Here, we have a dispute between the parties about whether the court rendered judgment on a suit on sworn account or breach of contract. TEX.R.CIV.P. 185. To be a valid suit on sworn account, the account or liquidated money demand must involve a claim for goods, wares, merchandise, personal services rendered, labor done or labor or materials furnished. Great-Ness Prof. Serv. v. First Nat. Bank of Louisville, 704 S.W.2d 916, 917 (Tex.Civ.App. — Houston [14th Dist.] 1986, no writ). Had Cintas properly filed a suit on a sworn account in accordance with Rule 185, and Murphy had failed to file a written denial under oath, Murphy could not have denied Cintas's claim, he could not have disputed that he received the services, and he could not have disputed the correctness of the stated charges. Vance v. Holloway, 689 S.W.2d 403, 404 (Tex. 1985); Airborne Freight Corp. v. CRB Marketing, Inc., 566 S.W.2d 573, 575 (Tex. 1978). However, a lawsuit involving a breach of a lease agreement is not a valid claim on sworn account because a lease agreement does not involve a purchase and sale, and title to personal property has not passed from one party to another. Id. Thus, we hold that Cintas's cause of action against Murphy is not a suit on sworn account as a matter of law. Id.

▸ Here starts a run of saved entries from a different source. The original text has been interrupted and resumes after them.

Computed values

Within DFT-r2SCAN, orthorhombic InAlPAs (Pmm2) (+0.75% [001] uniaxial strain) is found to have a volume of 24.3 Å³/atom.

Within rMS-RPBEl, cubic NbW (Fd-3m) is found to have a volume of 16.6 Å³/atom.

Within DFT-r2SCAN, tetragonal Mg8Cu2AlZn (P422) (-1% [001] uniaxial strain) is found to have a volume of 18.8 Å³/atom.

tetragonal YNi2Si2 (I4/mmm) (biaxially strained by +1% in the (110) plane) was studied in OFR2, where its density of states within about 0.2 eV of the Fermi level equals 0.630 states/eV per atom, its energy relative to the unstrained cell equals 2.115 meV/atom and its mean in-plane stress, positive in tension equals 2.314 GPa.

Within PET-MAD-S 1.6 (machine-learned potential), tetragonal KTlH2Cl4 (I422) is found to have a volume of 24.2 Å³/atom.

Within DFT-HSE06, trigonal MgHg2STe2 (P3m1) is found to have a calculated band gap of 0.60 eV.

triclinic Cu2HgCl3I (P1) was studied in DFT-PBEsol, where its elastic Debye temperature equals 137.3 K.

Nb3Au (Pm-3n) (+0.5% biaxial strain in the (110) plane) was studied in DFT-PBEsol, where its volume equals 17.4 Å³/atom. Experimentally, unstrained Nb3Au (Pm-3n) has a volume of 17.56 Å³/atom (diffraction).

rhombohedral cadmium(II) telluride (CdTe) (R3m) was studied in r2SCAN+D4, where its calculated band gap equals 1.19 eV. As measured, CdTe (sphalerite, F-43m) has a band gap of 1.5 eV (at Γ).

Within DFT-HSE06, tetragonal ordered Sr0.5Ca0.5S (P4/mmm) (biaxially strained by +3% in the (001) plane) is found to have a calculated smallest direct gap of 3.459 eV.

Within optB88-vdW, rhombohedral WRu3Ge4 (R3) is found to have a volume of 15.1 Å³/atom.

Within DFT-PBEsol, TiPtZn (P4mm) is found to have a lowest optical phonon at the zone centre (negative if imaginary) of 68.24 cm⁻¹, a resistivity from phonons at 300 K (in the basal plane) of 28.87 μΩ cm, a resistivity from phonons at 300 K (along c) of 46.33 μΩ cm, an electron-phonon coupling constant λ of 0.523 and an electrons' mean free path at 300 K of 3.790 nm.

monoclinic SbOCl2Br (C2/m) was studied in r2SCAN+D3(BJ), where its lowest optical phonon at the zone centre (negative if imaginary) equals 39.66 cm⁻¹.

tetragonal Li7O2Cl3 (I4/mmm) (at 1.5 GPa) was studied in PET-OMat-S (machine-learned potential), where its volume equals 12.4 Å³/atom.

Within DFT-PBEsol, orthorhombic strontium orthogermanate (Sr2GeO4) (Ama2) (biaxially strained by -3% in the (010) plane) is found to have an energy relative to the unstrained cell of 8.767 meV/atom and a mean in-plane stress, positive in tension of -3.072 GPa.

rhombohedral GaSeF (R3m) (at 6 GPa) was studied in HSE06+D3, where its lattice constant a equals 3.716 Å, its lattice constant c equals 14.06 Å, its density equals 4.969 g/cm³, its mean distance to the nearest neighbour equals 1.965 Å and its mean distance from the Se site to its 3 nearest neighbours equals 2.369 Å.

Having determined that the court rendered judgment in favor of Cintas under a breach of contract, we will determine whether there is any evidence to support the damage award. Murphy argues that, because Cintas did not offer proof of its actual damages, there was no evidence in the record to show that the liquidated damage provision in the contract was reasonable. As an affirmative defense to Cintas's claim for liquidated damages, Murphy pled penalty. TEX.R.CIV.P. 94; Phillips v. Phillips, 820 S.W.2d 785, 789 (Tex. 1991). In doing so, Murphy not Cintas had the burden to prove that the liquidated damage provision was unreasonable and a penalty. Gorman v. Life Ins. Co. of North America, 811 S.W.2d 542, 546 (Tex. 1991). Murphy did not offer any evidence to prove the amount of Cintas' actual damages. Accordingly, points one, two, three, four, five, six and eight are overruled.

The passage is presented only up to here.